WHAT IS NEEDED
In the entries below, find the line containing "With RS-DDH, we" and the line containing "Calculations on Co2TaSi2". Copy those two lines and everything between them exactly, and only that.

TASK INPUT
★ ★ ★ ★ ★

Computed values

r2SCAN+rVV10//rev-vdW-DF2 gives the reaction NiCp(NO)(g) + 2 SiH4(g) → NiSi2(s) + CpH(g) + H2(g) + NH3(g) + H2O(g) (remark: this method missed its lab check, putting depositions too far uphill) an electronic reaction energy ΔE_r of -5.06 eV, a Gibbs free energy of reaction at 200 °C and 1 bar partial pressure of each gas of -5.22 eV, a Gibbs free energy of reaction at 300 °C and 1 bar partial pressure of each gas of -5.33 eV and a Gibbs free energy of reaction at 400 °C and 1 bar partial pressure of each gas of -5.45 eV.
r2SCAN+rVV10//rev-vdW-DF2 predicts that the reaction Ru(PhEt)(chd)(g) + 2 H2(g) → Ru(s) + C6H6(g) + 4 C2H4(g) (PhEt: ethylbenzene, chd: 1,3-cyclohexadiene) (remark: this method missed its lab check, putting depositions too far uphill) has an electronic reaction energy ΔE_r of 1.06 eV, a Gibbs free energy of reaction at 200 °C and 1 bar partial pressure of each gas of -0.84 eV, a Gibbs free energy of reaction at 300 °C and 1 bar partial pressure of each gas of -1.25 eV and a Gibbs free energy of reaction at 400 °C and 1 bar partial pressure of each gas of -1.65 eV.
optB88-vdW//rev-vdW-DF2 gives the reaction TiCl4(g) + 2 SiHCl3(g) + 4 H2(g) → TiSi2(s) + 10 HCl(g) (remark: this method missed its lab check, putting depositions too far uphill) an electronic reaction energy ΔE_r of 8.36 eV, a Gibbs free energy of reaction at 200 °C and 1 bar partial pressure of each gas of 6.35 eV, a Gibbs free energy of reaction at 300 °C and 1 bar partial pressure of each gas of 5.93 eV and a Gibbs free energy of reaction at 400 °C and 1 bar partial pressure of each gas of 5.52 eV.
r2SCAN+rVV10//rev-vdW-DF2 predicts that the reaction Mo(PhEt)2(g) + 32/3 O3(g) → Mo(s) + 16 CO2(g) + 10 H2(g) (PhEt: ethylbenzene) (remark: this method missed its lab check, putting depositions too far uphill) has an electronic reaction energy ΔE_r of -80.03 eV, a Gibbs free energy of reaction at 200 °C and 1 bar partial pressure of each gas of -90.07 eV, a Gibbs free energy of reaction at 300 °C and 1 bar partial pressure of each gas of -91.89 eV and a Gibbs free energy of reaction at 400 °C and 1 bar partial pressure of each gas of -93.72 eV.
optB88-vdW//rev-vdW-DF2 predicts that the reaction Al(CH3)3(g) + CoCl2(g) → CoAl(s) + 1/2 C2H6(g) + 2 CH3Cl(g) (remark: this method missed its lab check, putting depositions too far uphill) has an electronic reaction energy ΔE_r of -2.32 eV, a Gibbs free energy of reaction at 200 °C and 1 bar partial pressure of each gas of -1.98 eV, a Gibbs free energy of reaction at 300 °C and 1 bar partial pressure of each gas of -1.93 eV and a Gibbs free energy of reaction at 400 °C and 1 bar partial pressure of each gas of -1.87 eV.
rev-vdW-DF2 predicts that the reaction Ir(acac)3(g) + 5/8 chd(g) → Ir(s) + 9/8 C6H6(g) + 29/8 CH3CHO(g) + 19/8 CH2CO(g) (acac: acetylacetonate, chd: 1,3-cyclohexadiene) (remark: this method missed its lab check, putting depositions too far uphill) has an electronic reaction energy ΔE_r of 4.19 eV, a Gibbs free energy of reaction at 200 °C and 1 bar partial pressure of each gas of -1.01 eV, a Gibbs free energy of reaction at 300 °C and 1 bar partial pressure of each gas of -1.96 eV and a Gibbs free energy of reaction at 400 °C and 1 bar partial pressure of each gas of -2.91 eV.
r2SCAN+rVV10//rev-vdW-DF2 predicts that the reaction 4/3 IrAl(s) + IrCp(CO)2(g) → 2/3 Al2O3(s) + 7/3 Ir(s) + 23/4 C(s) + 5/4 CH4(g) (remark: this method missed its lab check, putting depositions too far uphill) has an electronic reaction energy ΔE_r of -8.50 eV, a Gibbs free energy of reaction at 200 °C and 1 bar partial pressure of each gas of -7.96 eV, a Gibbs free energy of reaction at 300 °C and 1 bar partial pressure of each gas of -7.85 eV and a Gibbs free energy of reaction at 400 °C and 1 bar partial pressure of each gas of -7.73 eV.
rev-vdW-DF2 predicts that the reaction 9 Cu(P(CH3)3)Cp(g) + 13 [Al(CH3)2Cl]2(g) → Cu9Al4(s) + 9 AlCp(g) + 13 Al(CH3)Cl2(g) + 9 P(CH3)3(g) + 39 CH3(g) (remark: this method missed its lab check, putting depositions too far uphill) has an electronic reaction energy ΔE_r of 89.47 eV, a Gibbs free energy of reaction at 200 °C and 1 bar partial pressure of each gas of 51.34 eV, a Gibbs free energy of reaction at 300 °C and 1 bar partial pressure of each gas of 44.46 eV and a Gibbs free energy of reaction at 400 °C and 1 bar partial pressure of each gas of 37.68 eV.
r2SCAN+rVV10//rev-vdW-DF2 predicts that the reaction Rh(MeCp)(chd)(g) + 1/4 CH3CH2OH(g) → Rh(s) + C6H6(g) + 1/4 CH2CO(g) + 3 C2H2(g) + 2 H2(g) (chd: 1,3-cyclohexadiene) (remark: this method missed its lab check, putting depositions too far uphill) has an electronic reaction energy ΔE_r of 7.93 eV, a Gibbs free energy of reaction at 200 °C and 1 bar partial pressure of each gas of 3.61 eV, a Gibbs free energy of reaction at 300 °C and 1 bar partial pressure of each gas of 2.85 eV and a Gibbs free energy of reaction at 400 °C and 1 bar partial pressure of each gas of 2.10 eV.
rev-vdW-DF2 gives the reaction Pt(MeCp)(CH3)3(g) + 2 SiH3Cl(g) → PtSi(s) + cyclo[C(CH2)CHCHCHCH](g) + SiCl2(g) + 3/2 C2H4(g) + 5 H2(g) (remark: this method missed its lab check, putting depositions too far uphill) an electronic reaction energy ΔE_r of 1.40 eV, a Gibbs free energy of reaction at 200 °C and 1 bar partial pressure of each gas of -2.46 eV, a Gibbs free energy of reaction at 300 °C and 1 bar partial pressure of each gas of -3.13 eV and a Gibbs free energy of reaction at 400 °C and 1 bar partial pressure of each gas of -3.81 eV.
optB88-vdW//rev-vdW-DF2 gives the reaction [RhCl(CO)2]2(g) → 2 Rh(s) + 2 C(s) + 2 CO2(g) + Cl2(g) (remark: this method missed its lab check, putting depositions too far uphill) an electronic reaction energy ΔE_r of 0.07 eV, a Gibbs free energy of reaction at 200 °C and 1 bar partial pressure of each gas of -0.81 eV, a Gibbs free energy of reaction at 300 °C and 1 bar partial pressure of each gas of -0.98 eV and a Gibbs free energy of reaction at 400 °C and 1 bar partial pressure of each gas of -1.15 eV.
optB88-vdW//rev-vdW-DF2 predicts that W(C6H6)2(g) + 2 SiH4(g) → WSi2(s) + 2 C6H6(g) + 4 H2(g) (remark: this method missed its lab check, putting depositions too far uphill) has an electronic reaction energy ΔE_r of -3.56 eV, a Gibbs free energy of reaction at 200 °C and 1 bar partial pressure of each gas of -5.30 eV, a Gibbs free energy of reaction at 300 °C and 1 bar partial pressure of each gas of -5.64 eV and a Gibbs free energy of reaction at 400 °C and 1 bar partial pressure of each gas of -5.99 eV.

★ ★ ★ ★ ★

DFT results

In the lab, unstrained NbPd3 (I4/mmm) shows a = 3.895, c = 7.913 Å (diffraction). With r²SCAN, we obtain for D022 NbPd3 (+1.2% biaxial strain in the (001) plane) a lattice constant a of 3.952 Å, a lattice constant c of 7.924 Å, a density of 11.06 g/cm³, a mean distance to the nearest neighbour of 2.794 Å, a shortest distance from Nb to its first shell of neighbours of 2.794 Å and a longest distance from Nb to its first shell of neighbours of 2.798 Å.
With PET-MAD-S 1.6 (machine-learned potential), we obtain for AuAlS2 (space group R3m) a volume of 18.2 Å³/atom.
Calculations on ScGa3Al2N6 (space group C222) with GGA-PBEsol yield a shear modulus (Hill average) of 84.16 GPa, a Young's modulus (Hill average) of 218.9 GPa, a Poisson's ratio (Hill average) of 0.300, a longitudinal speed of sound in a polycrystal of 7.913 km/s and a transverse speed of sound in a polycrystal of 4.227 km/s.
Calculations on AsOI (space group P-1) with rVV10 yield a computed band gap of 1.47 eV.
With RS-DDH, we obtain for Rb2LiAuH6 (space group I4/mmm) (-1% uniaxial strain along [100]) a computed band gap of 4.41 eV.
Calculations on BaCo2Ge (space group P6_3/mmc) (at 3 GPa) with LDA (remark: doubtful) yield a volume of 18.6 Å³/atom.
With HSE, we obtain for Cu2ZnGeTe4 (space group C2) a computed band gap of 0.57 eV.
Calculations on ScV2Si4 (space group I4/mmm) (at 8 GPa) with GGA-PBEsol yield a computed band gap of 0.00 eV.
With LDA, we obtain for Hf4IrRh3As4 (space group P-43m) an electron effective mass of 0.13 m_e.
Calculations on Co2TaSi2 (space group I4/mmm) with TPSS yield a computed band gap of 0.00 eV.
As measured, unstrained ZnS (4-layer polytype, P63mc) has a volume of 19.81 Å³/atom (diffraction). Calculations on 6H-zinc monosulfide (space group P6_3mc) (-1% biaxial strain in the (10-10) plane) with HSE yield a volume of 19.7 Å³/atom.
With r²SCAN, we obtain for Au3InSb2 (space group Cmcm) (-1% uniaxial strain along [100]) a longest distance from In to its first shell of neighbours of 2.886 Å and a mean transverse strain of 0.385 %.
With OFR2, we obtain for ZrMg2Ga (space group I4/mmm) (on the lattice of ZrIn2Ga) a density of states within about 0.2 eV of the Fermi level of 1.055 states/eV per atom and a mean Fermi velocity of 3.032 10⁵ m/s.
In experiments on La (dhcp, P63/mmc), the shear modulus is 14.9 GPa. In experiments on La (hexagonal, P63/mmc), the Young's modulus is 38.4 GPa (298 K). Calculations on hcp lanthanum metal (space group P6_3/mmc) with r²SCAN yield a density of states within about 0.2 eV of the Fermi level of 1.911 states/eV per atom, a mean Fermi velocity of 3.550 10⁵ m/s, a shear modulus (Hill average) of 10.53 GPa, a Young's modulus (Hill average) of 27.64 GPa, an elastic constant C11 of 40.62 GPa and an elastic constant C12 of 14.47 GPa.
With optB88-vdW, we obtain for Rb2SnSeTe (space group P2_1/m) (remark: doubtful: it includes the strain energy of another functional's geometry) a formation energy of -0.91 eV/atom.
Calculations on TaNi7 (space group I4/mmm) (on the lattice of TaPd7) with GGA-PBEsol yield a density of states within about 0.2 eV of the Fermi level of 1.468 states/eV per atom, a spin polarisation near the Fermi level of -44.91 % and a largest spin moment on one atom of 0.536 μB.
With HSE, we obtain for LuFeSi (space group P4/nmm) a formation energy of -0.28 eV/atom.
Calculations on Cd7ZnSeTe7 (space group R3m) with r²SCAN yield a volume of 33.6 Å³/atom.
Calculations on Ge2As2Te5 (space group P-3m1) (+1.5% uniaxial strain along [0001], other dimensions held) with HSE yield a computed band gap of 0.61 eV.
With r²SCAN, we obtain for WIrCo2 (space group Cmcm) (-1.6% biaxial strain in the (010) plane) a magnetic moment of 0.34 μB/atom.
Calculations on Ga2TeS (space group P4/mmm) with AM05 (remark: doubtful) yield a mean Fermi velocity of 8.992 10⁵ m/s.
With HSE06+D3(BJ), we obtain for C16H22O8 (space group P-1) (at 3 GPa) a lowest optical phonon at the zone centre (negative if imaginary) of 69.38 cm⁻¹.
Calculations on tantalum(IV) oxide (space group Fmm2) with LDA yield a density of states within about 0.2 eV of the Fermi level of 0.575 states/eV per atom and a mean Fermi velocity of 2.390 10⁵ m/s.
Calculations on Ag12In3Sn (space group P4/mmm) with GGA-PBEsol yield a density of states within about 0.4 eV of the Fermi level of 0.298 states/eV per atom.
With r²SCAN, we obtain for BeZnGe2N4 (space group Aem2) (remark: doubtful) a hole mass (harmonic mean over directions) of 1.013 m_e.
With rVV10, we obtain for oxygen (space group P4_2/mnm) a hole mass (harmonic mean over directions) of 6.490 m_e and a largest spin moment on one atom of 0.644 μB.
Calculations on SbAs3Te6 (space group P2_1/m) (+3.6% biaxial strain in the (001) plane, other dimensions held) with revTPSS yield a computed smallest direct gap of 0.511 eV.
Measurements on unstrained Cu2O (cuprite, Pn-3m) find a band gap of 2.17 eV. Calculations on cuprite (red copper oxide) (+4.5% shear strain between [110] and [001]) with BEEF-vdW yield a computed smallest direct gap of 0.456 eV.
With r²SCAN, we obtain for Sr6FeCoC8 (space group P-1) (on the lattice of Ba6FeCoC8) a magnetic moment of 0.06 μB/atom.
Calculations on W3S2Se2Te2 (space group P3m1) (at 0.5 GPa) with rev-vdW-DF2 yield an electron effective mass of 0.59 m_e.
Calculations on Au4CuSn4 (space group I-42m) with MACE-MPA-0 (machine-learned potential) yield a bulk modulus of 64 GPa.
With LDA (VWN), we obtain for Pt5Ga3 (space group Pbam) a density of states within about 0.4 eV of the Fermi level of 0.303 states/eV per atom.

★ ★ ★ ★ ★

RESPONSE
With RS-DDH, we obtain for Rb2LiAuH6 (space group I4/mmm) (-1% uniaxial strain along [100]) a computed band gap of 4.41 eV.
Calculations on BaCo2Ge (space group P6_3/mmc) (at 3 GPa) with LDA (remark: doubtful) yield a volume of 18.6 Å³/atom.
With HSE, we obtain for Cu2ZnGeTe4 (space group C2) a computed band gap of 0.57 eV.
Calculations on ScV2Si4 (space group I4/mmm) (at 8 GPa) with GGA-PBEsol yield a computed band gap of 0.00 eV.
With LDA, we obtain for Hf4IrRh3As4 (space group P-43m) an electron effective mass of 0.13 m_e.
Calculations on Co2TaSi2 (space group I4/mmm) with TPSS yield a computed band gap of 0.00 eV.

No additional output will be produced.